Chips sail through on AI demand
Semiconductors lived in a different world entirely. Chips are made from silicon, not oil, and the AI investment boom proved far stronger than any energy headwind. South Korean semiconductor exports reached $31.9 billion in April, up 173.5 percent from a year earlier and the highest figure ever recorded for that month, before setting the all-time record in May. The IEA itself noted that South Korea's economy remained resilient through the turmoil, buoyed by chip shipments that exceeded $30 billion for the first time in March.
That is not to say chips were untouched. Fabs consume enormous amounts of electricity, and energy costs rose across the board. Statistics Korea reported that semiconductor production fell 10 percent month on month in May, but officials attributed the drop to production capacity reaching its limits and to shipment timing, not to the oil shock, and forecast a recovery in the second half as new fabs come online. The distinction matters: the one industry that stumbled statistically did so because it was running too hot, not because the war starved it.
Autos caught in the crossfire
Automobiles landed in between, hit hard enough to hurt but through so many channels at once that the oil shock is difficult to isolate. South Korean auto exports fell 5.5 percent in April and 5.9 percent in May, declines that trade data attributed partly to wartime shipping disruptions and partly to Korean carmakers shifting production to the United States in response to Washington's tariff policy. Hyundai Motor temporarily halted production of its Ray and Morning models in late March, though the immediate trigger was a fire at a parts factory in Daejeon that collided with the broader supply chain chaos, according to the Seoul Economic Daily. Domestic passenger car sales fell 3.4 percent in May as fuel prices climbed.
There was also a quieter, second-order threat to the auto industry's future. Synthetic graphite, the material used in electric vehicle battery anodes, is made from petroleum coke, a byproduct of oil refining, and the World Economic Forum warned in April that refiners chasing high-value fuels during the price rally could tighten the supply on which battery production depends.
The stress spread well beyond the three sectors. GS Caltex cut its daily crude refining volume from 800,000 barrels to 675,000, according to the Seoul Economic Daily. Airlines including Air Premia and Aero K suspended routes as jet fuel costs soared. The government rolled out a 26.2 trillion won extra budget, about $17 billion, to cushion the shock, and President Lee Jae-myung launched a public energy-saving campaign.

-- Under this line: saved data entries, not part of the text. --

Task: estimate the DFT (PBEsol) result for a (010)-oriented V3W2Mo3 surface (Immm) (8.7 Å film).
Answer: surface energy per unit area 3.15 J m⁻²

Task: estimate the HSE06 hybrid DFT result for a (111)-oriented La2NiGa6 surface (Fm-3m) (10.2 Å film).
Answer: electronic DOS in a window of about ±0.2 eV centered on the Fermi energy 0.432 states/eV per atom

Q: What does r2SCAN meta-GGA give for silver arsenate (Ag3AsO4) (R3c) (remark: doubtful: two programs disagree under PBEsol)?
A: The ΔH_f is -0.77 eV per atom.
Experiment gives Ag3AsO4 (P-43n) a formation enthalpy of -634 kJ/mol, or -0.8214 eV/atom (powder, 298 K, tabulated standard enthalpy).

Q: What does DFT (PBEsol) give for a (100)-oriented BaCuSn surface (P4/nmm) (11.7 Å film)?
A: The surface energy per unit area is 0.66 J m⁻².

Q: What does vdW-DF3-opt1 give for Ta4Pt5 (I4/mmm)?
A: The theoretical E_gap is 0.00 eV.

Task: estimate the r2SCAN meta-GGA result for a Sr-on-Pa substitution (Sr_Pa) in protactinium diphosphide (PaP2) (P4/nmm) (1 in 8).
Answer: length of lattice vector a 3.890 Å, unit-cell parameter c 8.035 Å, doped-site bond distance d_avg, averaged over the 9 nearest neighbours 3.068 Å and relative change in mean atomic volume 3.569 %

Q: What does DFT (PBEsol) give for Zr substituting for Nb in Ba4CaNb3O12 (Im-3m) (1 in 6)?
A: The electronic DOS in a window of about ±0.4 eV centered on the Fermi energy is 0.176 states/eV per atom.

Q: What does SCAN+rVV10 give for a (001)-oriented ZrSi2O6 surface (C2/c) (10.2 Å film)?
A: The electron affinity is 2.56 eV.

Task: estimate the HSE06 hybrid DFT result for ordered Mo0.5W1.5Ru5Cu (Imm2).
Answer: theoretical E_gap 0.00 eV

Task: estimate the SevenNet-0 (machine-learned potential) result for a Tl-on-In substitution (Tl_In) (next to 10 In and 2 Y) in YIn7 (Fm-3m) (1 in 28).
Answer: substitution energy E_sub 0.13 eV

Task: estimate the optPBE-vdW result for a P-on-N substitution (P_N) in Zr6N (C2/m) (1 in 4).
Answer: electronic DOS in a window of about ±0.4 eV centered on the Fermi energy 0.994 states/eV per atom

Task: estimate the r2SCAN+SOC result for a neutral N monovacancy (V_N) in Ti2PdN (P6_3/mmc) (32-atom cell, from the pure elements).
Answer: defect formation energy 4.30 eV

Q: What does PET-MAD-S 1.6 (machine-learned potential) give for Cu2HfSeS2 (P2_1/m)?
A: The V/N is 20.2 Å³ per atom.

Q: What does SevenNet-l3i5 (machine-learned potential) give for the (11-20) surface of TaAs (P63/mmc) (10.0 Å film)?
A: The surface energy per unit area is 1.51 J m⁻².

Task: estimate the r2SCAN meta-GGA result for VIr5 (Amm2).
Answer: V/N 14.0 Å³ per atom

Task: estimate the r2SCAN meta-GGA result for a neutral Pt monovacancy (V_Pt) (3-fold site) in platinum sesquisulfide (Pt2S3) (R-3m) (40-atom cell).
Answer: electronic DOS in a window of about ±0.4 eV centered on the Fermi energy 0.233 states/eV per atom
1. RbLiF2 in C2/c, (110) surface, ending in Li over F: r2SCAN occupied surface-state level above the bulk VBM 0.47 eV, directionally averaged tensile surface stress 0.3 N/m
2. NaPr2OsO6 in P21/c, (001) surface, ending in half a plane of Pr over O: r2SCAN (remark: 4f levels left out) occupied surface-state level above the bulk VBM 0.19 eV, directionally averaged tensile surface stress 0.3 N/m
3. Cs3W2Cl9(10-11) surface in P63/mmc, outermost layer Cl, subsurface Cs: r²SCAN+U+rVV10 occupied surface-state level above the bulk VBM 0.37 eV, unoccupied surface-state position below the conduction band edge 0.25 eV, directionally averaged tensile surface stress 0.0 N/m
4. SrSiO3 in Pm-3m, (211) surface, ending in half a plane of O over SrSiO: r2SCAN occupied surface-state level above the bulk VBM 0.16 eV, directionally averaged tensile surface stress 0.3 N/m
5. Sr2Mn2O5(100) surface in Pbam, outermost layer O (out of SrO), subsurface Mn, Sr (out of SrO) and O: r²SCAN+U occupied surface-state level above the bulk VBM 0.32 eV, unoccupied surface-state position below the conduction band edge 0.76 eV, directionally averaged tensile surface stress 0.9 N/m
6. zinc cyanamide(110) surface in I-42d, outermost layer N, subsurface C: r2SCAN occupied surface-state level above the bulk VBM 0.61 eV, directionally averaged tensile surface stress -0.4 N/m
7. huntite-type neodymium ferroborate(01-12) surface, outermost layer a half layer of O, subsurface FeB, a half layer of O and O: r²SCAN+U (remark: 4f levels left out) occupied surface-state level above the bulk VBM 0.44 eV, unoccupied surface-state position below the conduction band edge 0.40 eV, directionally averaged tensile surface stress 1.7 N/m
8. Tb3GaO6(010) surface in Cmc21, outermost layer 2 O, subsurface O: r2SCAN (remark: 4f levels left out) occupied surface-state level above the bulk VBM 0.68 eV, unoccupied surface-state position below the conduction band edge 0.61 eV, directionally averaged tensile surface stress 1.4 N/m
9. La4Ga2O9 cuspidine(011) surface, outermost layer 2 O (out of 3 O), subsurface O, O, 2 Ga, 2 La, O (out of 3 O) and O: r2SCAN occupied surface-state level above the bulk VBM 0.98 eV, unoccupied surface-state position below the conduction band edge 0.14 eV, directionally averaged tensile surface stress 0.3 N/m
10. Ag3TaTe2Se2(100) surface in Cmm2, outermost layer Te, subsurface a half layer of Ag and AgTaSe2: r²SCAN+rVV10 occupied surface-state level above the bulk VBM 0.14 eV, directionally averaged tensile surface stress 0.0 N/m
11. CaIrO3-type magnesium metagermanate(021) surface, outermost layer a half layer of Ge, subsurface O: r2SCAN occupied surface-state level above the bulk VBM 0.42 eV, unoccupied surface-state position below the conduction band edge 0.22 eV, directionally averaged tensile surface stress -1.5 N/m
12. CsSi(P2O7)F(100) surface in P21, outermost layer O, subsurface F, O and Si: r2SCAN occupied surface-state level above the bulk VBM 1.51 eV, directionally averaged tensile surface stress -0.3 N/m
13. calcium selenate(112) surface in I41/a, outermost layer O, subsurface O, O and O: r2SCAN occupied surface-state level above the bulk VBM 0.47 eV, directionally averaged tensile surface stress 1.3 N/m
14. Mg5TeSe4 in I-4m2, (100) surface, ending in Mg5TeSe4 over Mg5TeSe4: r²SCAN+rVV10 occupied surface-state level above the bulk VBM 0.20 eV, directionally averaged tensile surface stress 0.1 N/m
15. MgGaF5 in C2221, (130) surface, ending in F over F and Ga: r2SCAN occupied surface-state level above the bulk VBM 1.51 eV, directionally averaged tensile surface stress 0.3 N/m
16. cesium thiocyanate(100) surface in Pnma, outermost layer S, subsurface C (out of CsC), N, Cs (out of CsC) and S: r²SCAN+rVV10 occupied surface-state level above the bulk VBM 0.99 eV, directionally averaged tensile surface stress 0.1 N/m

A market that will not go back
The acute phase has now passed. A fragile ceasefire between the U.S. and Iran took hold in April, and after weeks of contradictory claims about whether the strait was open, tanker traffic has partially resumed. Brent crude was trading at $72.45 per barrel on June 29, near pre-war levels and down from the wartime high above $188. The World Bank expects Brent to average $86 this year, assuming Middle East exports recover to near pre-war levels by the fourth quarter.
But the market that South Korean industry now buys from is not the one it knew in January. Global inventories were drawn down sharply during the crisis, and importers across Asia are expected to rebuild stocks at a higher cost. Insurance premiums for Gulf transits remain elevated, mine risk lingers, and Tehran is pressing to convert its demonstrated leverage over the strait into lasting control over who passes through it, including a possible toll system.
According to CNBC's report citing Nikos Petrakakos, managing director of investments at the shipping investor Tufton Investment Management, on June 29, shipping traffic through the strait remains nowhere near pre-war levels, and Iran's new position is unlikely to be surrendered. "I don't see Iran going back to where it was before," he said.